JONATHAN TURLEY

In the SCOTUS: Public employees, political speech, & errands for Mom

Heffernan v. City of Paterson 

By: Cara L. Gallagher, weekend contributor

On its face, the freedom to express support for a political candidate seems exactly like the kind of speech the First Amendment was intended to protect. But such expressions are limited for individuals who work in the public sector. Police, fire department workers, and public school teachers – because tax dollars pay their salaries, city officials can suspend or terminate such employees for certain forms of political expression. That’s not to say they can muzzle all political speech. Public employees are voters with opinions who are just as entitled to engage in political discourse as private employees. In the town of Paterson, New Jersey, however, “overt involvement in a political election” is one example of a regulation that public employees can be penalized for violating. On Tuesday, the Supreme Court heard a case about whether or not a police officer’s actions of picking up a political sign for a local election count as overt involvement in a political election or is protected under the First Amendment.

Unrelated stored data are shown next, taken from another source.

DFT results

monoclinic ordered Sr0.5Ca0.5GeN [P21/m, No. 11] by DFT-PBEsol → heat of formation -0.70 eV per atom
monoclinic ordered CuAlSTe0.75Se0.25 [Pm, No. 6] by DFT (LDA) (remark: doubtful: it includes the strain energy of another functional's geometry) → heat of formation -0.54 eV per atom
hexagonal Hf6GeAs2 [P-62m, No. 189] by DFT-HSE06 (remark: doubtful: it includes the strain energy of another functional's geometry) → heat of formation -0.82 eV per atom
monoclinic ordered Ba0.5Ca1.5AuO2Cl [Pm, No. 6] by SevenNet-0 (machine-learned potential) → heat of formation -2.13 eV per atom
According to r2SCAN, the Ni₃Ga₂GeSi₃(510) surface (space group Cmce) (ISPIN = 1) (remark: perhaps lowered by a distortion) has an E_surf of 1.20 J m⁻².
According to HSE06, CsTeO₃F (space group P2₁/c) has a calculated bandgap of 4.51 eV.
At the r2SCAN level, Li3AlGeO5 (space group Pna21) shows an E_f of -2.47 eV atom⁻¹.
At the r2SCAN level, KLa6O9 (space group R-3m) shows a modulus of rigidity of 25 GPa and a Young's modulus E of 68 GPa.
At the r2SCAN+rVV10 level, ZnBe₃Se₄ (space group Pmn2₁) shows a theoretical density of 4.63 g/cc, a signed distance to the hull of all other phases (positive above) of 16 meV atom⁻¹ and a cohesive energy of 3.92 eV atom⁻¹.
According to r2SCAN, the TlRhGeSeS₃(0001) surface (space group R-3) has an E_vac − E_VBM of 5.07 eV.
According to r2SCAN, ScAg₃In₂ (space group P-62m) has a theoretical density of 8.32 g/cc, a signed distance to the hull of all other phases (positive above) of 148 meV atom⁻¹, a cohesive energy of 3.01 eV atom⁻¹ and a density of states at the Fermi level of 0.50 per eV per atom.
At the r2SCAN+rVV10 level, Ce₂BiO₆ (space group I4/mmm) shows an E_f of -2.83 eV atom⁻¹.
According to r2SCAN, Y₂Sc₂SnSiO (space group P4/nmm) has a total magnetic moment per atom of 0.00 μ_B/atom.
At the r2SCAN level, the V₃AuC₂(0001) surface (space group P-3m1) shows an E_surf of 0.80 J m⁻².
According to HSE06, TeSe₃O (space group P1) has a HSE06 minimum same-k energy spacing from the lowest conduction band to the next near the conduction band minimum (up to 5 eV) of 0.24 eV.
According to r2SCAN+rVV10, the Tl₆SiCS₇(3-2-12) surface (space group R3) (remark: perhaps lowered by a distortion) has an E_surf of 0.28 J m⁻².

First-principles data

| compound | symmetry | case | functional | result |
|---|---|---|---|---|
| intermetallic PuGa | I4/mmm | - | v2-sregTM | density of electronic states g(E) within roughly 0.2 eV on either side of the Fermi level 1.645 states/eV per atom; spin polarisation of the electronic states near the Fermi level 76.64 %; largest atomic spin magnetic moment 5.285 Bohr magnetons |
| intermetallic Cu7Cd | Fm-3m | on the lattice of Cu7In | DFT (LDA) | density of electronic states g(E) within roughly 0.2 eV on either side of the Fermi level 0.303 states/eV per atom |
| HfPo | P63/mmc | - | WC | density of electronic states g(E) within roughly 0.2 eV on either side of the Fermi level 0.558 states/eV per atom; avg. Fermi velocity vF 2.404 10⁵ m/s; polycrystalline shear modulus in the Voigt-Reuss-Hill approximation 52.17 GPa; VRH Young's modulus 130.9 GPa; elastic constant C11 140.3 GPa; elastic constant C12 46.72 GPa |
| TaMoS2Se2 | - | sheet, +4% uniaxial strain along a shortest lattice vector, other dimensions held | DFT (LDA) | density of electronic states g(E) within roughly 0.2 eV on either side of the Fermi level 0.510 states/eV per atom |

Jeffrey Heffernan was a twenty-year veteran detective for the city of Paterson in 2006. Heffernan’s bedridden mother wanted a yard sign for mayoral candidate Lawrence Spagnola, former police chief of Paterson. Since she was unable to pick up the sign, she asked her son to get her one. Heffernan privately supported Spagnola’s bid for mayor, but because of his residence, was unable to vote for him and was not publicly supporting his candidacy. Another Paterson cop serving as security guard to Spagnola’s opponent saw Heffernan enter the Spagnola campaign office to pick up the sign and reported it to Heffernan’s superior. Heffernan was immediately demoted to a walking post for his overt involvement in a political election. He is suing the Paterson police department for unconstitutional retaliation under the First Amendment.

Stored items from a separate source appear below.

Computed values

## scandium manganese sulfide Sc2MnS4 in I4_1/amd, tetragonal
DFT (r2SCAN) results
remark: not the ground state
largest local magnetic moment (spin contribution): 4.366 Bohr magnetons
measured: Sc2MnS4 (cubic spinel, Fd-3m): ordered moment 5.27 μB (single crystal, for Mn, 1.38 K, single-crystal neutron diffraction refinement)

## BaSrCrNbO6 in F-43m
rSCAN results
remark: not the ground state
largest local magnetic moment (spin contribution): 2.760 Bohr magnetons

## niobium vanadium oxide NbVO5 in Pmn2_1, orthorhombic, Mo_Nb center, 12.5% Mo doping
DFT (r2SCAN) results
remark: doubtful: differences from other cells or methods may come from unequal k-meshes, smearings or other settings
largest local magnetic moment (spin contribution): 0.639 Bohr magnetons

## barium strontium oxide Ba2SrO3 in Fddd, orthorhombic, N_O center (site 1 of 2), 1/12 substitution
PBEsol+SOC results
remark: doubtful: differences from other cells or methods may come from unequal k-meshes, smearings or other settings
largest local magnetic moment (spin contribution): 0.531 Bohr magnetons

## AmOCl in P4/nmm, tetragonal, (100) slab, 7.9 Å slab
DFT (r2SCAN) results
largest local magnetic moment (spin contribution): 6.027 Bohr magnetons

## wurtzite MgSe, C_Se center, 1/24 substitution
hybrid DFT (HSE06) results
remark: doubtful: differences from other cells or methods may come from unequal k-meshes, smearings or other settings
largest local magnetic moment (spin contribution): 0.713 Bohr magnetons

## NiTa2F12 in P-1
DFT (r2SCAN) results
largest local magnetic moment (spin contribution): 1.776 Bohr magnetons

## barium cobalt oxide BaCoO3 in Cmcm, orthorhombic, (100) slab, 8.5 Å slab
DFT-PBEsol results
remark: doubtful: the cells may be in different spin or electronic states, so their differences needn't come from the stated change
largest local magnetic moment (spin contribution): 1.643 Bohr magnetons

## titanium aluminum nitride Ti4AlN3 in P6_3/mmc, hexagonal, S_N center (site 2 of 2), 4.17% S doping
DFT (r2SCAN) results
largest local magnetic moment (spin contribution): 0.060 Bohr magnetons

## ruthenium cobalt nickel silicide Ru2Co2NiSi10, (110)-cut slab, thickness: approx. 9 Å, indexing: ordered cell, substitution: V for outermost Co
hybrid DFT (HSE06) results
largest local magnetic moment (spin contribution): 2.272 Bohr magnetons

## potassium iridium fluoride KIrF6 in R-3m, rhombohedral
r²SCAN+SOC results
largest local magnetic moment (spin contribution): 1.192 Bohr magnetons
maximum magnitude of the site-projected orbital moment: 0.094 Bohr magnetons

## Sr2MnTeO6 in I4/m, (100) surface, 11.2 Å film
HISS results
remark: not the ground state
largest local magnetic moment (spin contribution): 3.467 Bohr magnetons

Simulation summary

Within PBE+D3(BJ), Sn2TaS3Se3 in P3m1 (at 1.5 GPa) is found to have a volume of 22 Å³ per atom. Sc2O2Se in I-4m2 was studied in DFT-LDA, where its volume equals 15 Å³ per atom. Fe2PtNi in Pmm2 (-1% biaxial strain in the (010) plane) was studied in DFT (PBEsol), where its volume equals 12 Å³ per atom. L12 Ir3Hf was studied in DFT (PBE), where its volume equals 16 Å³ per atom. Experimentally, Ir3Hf (Pm-3m) has a volume of 15.13 Å³/atom (diffraction).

Tetrakis(dimethylamido)titanium adsorbed on amorphous TiO2 with 4.1 OH per nm² (1.46 nm² cell) was studied in r²SCAN+rVV10 (remark: one patch of a glass that a learned potential made), where its shortest distance from the molecule's N to the surface's Ti equals 2.21 Å, its shortest distance from the molecule's Ti to the surface's O equals 2.16 Å, its elongation of the molecule's most stretched Ti-N bond on adsorption equals 10 % and its net Bader charge of the adsorbed molecule equals 0.29 e.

DFT results

The Ag_Si defect in 3C-CSi (neutral charge state, spin magnetic moment 3 μB) was studied in PBEsol (remark: from a small supercell, whose images affect the defect strongly), where its d(Ag–C) for the 4 closest C atoms equals 2.11 Å and its force constant k of the Ag–C stretch (4 nearest C atoms) equals 6.6 eV/Å².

When monoclinic arsenic triselenide (P21/c) ((010) plane strained biaxially by +1.5%) is calculated with rVV10, the average volume per atom is 27.2 Å³/atom. In experiments on unstrained As2Se3 (P21/c), the volume is 25.62 Å³/atom (diffraction).
When AgTeS (P1) is calculated with PET-OMat-S (machine-learned potential) (remark: doubtful: the cell and its end members may not have kept one structure), the AgS2–AgTe2 mixing energy (Cc endmembers as reference) is 30.11 meV per atom.
We ran DD-r2SCANH on TaCs3S2Se2 (Fmm2) ((001) plane strained biaxially by -2%) and found that its calculated lowest direct band-gap energy E_dir is 4.573 eV.
We ran DFT-LDA on Al3Co2Ti (P4/mmm) and found that its density of states within about 0.4 eV of the Fermi energy is 0.625 states/eV per atom.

Does picking up a political sign for someone else constitute political speech?

To answer that question you must consider what exercising one’s First Amendment rights actually look like. Must it be an explicit act of speech or expression associated with a political party? Or, can it be something minor like picking up a political sign for someone else? When we think of political signs, typically we think of the action that goes into embodying a belief, supporting the candidate who campaigns on that belief, and sticking a sign in our yard or on our car with their name on it as a way of publicizing that candidate. Picking up a sign for your mom’s yard hardly seems like exercising anything other than being an obedient son, and, perhaps the more complex caveat in this case, if it’s not his sign, how is it his speech?

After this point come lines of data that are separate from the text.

When the (110) surface of CsCl-type RuAl (8.4 Å film) is calculated with LDA, the electronic DOS in a window of about ±0.2 eV centered on the Fermi energy is 0.875 states/eV per atom.

We ran WC on the (0001) surface of Cu3Sn (P63/mmc) (8.6 Å film) and found that its electronic DOS in a window of about ±0.2 eV centered on the Fermi energy is 0.274 states/eV per atom.

When the (010) surface of orthorhombic PtSi (Pnma, #62) (9.0 Å film) is calculated with PBEsol (remark: doubtful), the electronic DOS in a window of about ±0.2 eV centered on the Fermi energy is 0.356 states/eV per atom.

We ran PBE+D3 on the (10-10) surface of LiC6 (P6/mmm) (14.9 Å film) and found that its electronic DOS in a window of about ±0.2 eV centered on the Fermi energy is 0.248 states/eV per atom.

We ran optB88-vdW on the (010) surface of NiPtGeSi (P21/m, #11) (5.3 Å film) and found that its electronic DOS in a window of about ±0.2 eV centered on the Fermi energy is 0.548 states/eV per atom.

We ran LDA on a film, in (111) orientation, of Ir3Hf (about 9 Å thick) and found that its electronic DOS in a window of about ±0.2 eV centered on the Fermi energy is 1.062 states/eV per atom.

We ran vdW-DF-cx on rocksalt InP (Fm-3m, #225) and found that its electronic DOS in a window of about ±0.2 eV centered on the Fermi energy is 0.529 states/eV per atom and its Fermi-surface average of vF is 7.392 10⁵ m/s.

When the (010) surface of ordered WGe0.5Si1.5 (Amm2, #38) (9.1 Å film) is calculated with PBEsol (remark: doubtful), the electronic DOS in a window of about ±0.2 eV centered on the Fermi energy is 0.487 states/eV per atom.

When the (11-20) surface of MoHfN2 (P-6m2, #187) (5.4 Å film) is calculated with AM05, the electronic DOS in a window of about ±0.2 eV centered on the Fermi energy is 0.250 states/eV per atom.

We ran vdW-DF-C09 on the (001) surface of beta-MnB (8.1 Å film) and found that its electronic DOS in a window of about ±0.2 eV centered on the Fermi energy is 0.694 states/eV per atom, its degree of spin polarisation around EF is 31.61 % and its largest atomic spin magnetic moment is 2.232 μ_B.

When a film, in (110) orientation, of ZrRu (about 11 Å thick, with Co for the outermost Ru) is calculated with PBEsol, the electronic DOS in a window of about ±0.2 eV centered on the Fermi energy is 0.564 states/eV per atom.

We ran r2SCAN on the (0001) surface of TaGeSi (P3212, #153) (6.7 Å film) (remark: doubtful) and found that its electronic DOS in a window of about ±0.2 eV centered on the Fermi energy is 0.693 states/eV per atom.

We ran PBE on a (100) film of Ag3Sn (about 7 Å thick) and found that its electronic DOS in a window of about ±0.2 eV centered on the Fermi energy is 0.324 states/eV per atom.

When a nanosheet of 1T-TiSe2 (4 layers) is calculated with PBEsol, the electronic DOS in a window of about ±0.2 eV centered on the Fermi energy is 0.315 states/eV per atom.

When the (100) surface of ZrGa3 (I4/mmm) (3.9 Å film) is calculated with PBEsol, the electronic DOS in a window of about ±0.2 eV centered on the Fermi energy is 0.731 states/eV per atom.

When the (001) surface of MoW2Si6 (Fmmm, #69) (20.4 Å film) is calculated with rev-vdW-DF2, the electronic DOS in a window of about ±0.2 eV centered on the Fermi energy is 0.303 states/eV per atom.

A district court decided that, regardless of the public or private employment status of the person, taking a sign, even if you don’t intend to display it on your property, is an implicit endorsement of the speech and protected under the First Amendment. They awarded Heffernan roughly $100,000 in the retaliatory claim against the Paterson police department. However, the 3rd Circuit Court of Appeals voted in favor of the police department and said Heffernan can’t use the First Amendment as his defense because picking up a sign that he had no intent to keep or display for himself is not an expression of political speech.

A good police officer and son picks up the sign for his mom. That he was penalized for it is almost laughable as it hardly satisfies the “overt involvement in a political election” he was demoted for. But his constitutional claim is a bit too crafty. Heffernan said he had no political connections to the sign and never worked on the campaign or for the candidate, but that his actions should be protected under the First Amendment. How one distances themselves almost entirely from the candidate and campaign yet proclaims his right to freely express a political opinion about the candidate strikes me as dubious. Clearly the Paterson police department erred in their judgment of what Heffernan was intending to do with the sign, but mere possession of the sign, on behalf of someone else, hardly seems substantial enough to qualify as expression.

A decision in this case is expected late spring, early summer of 2016.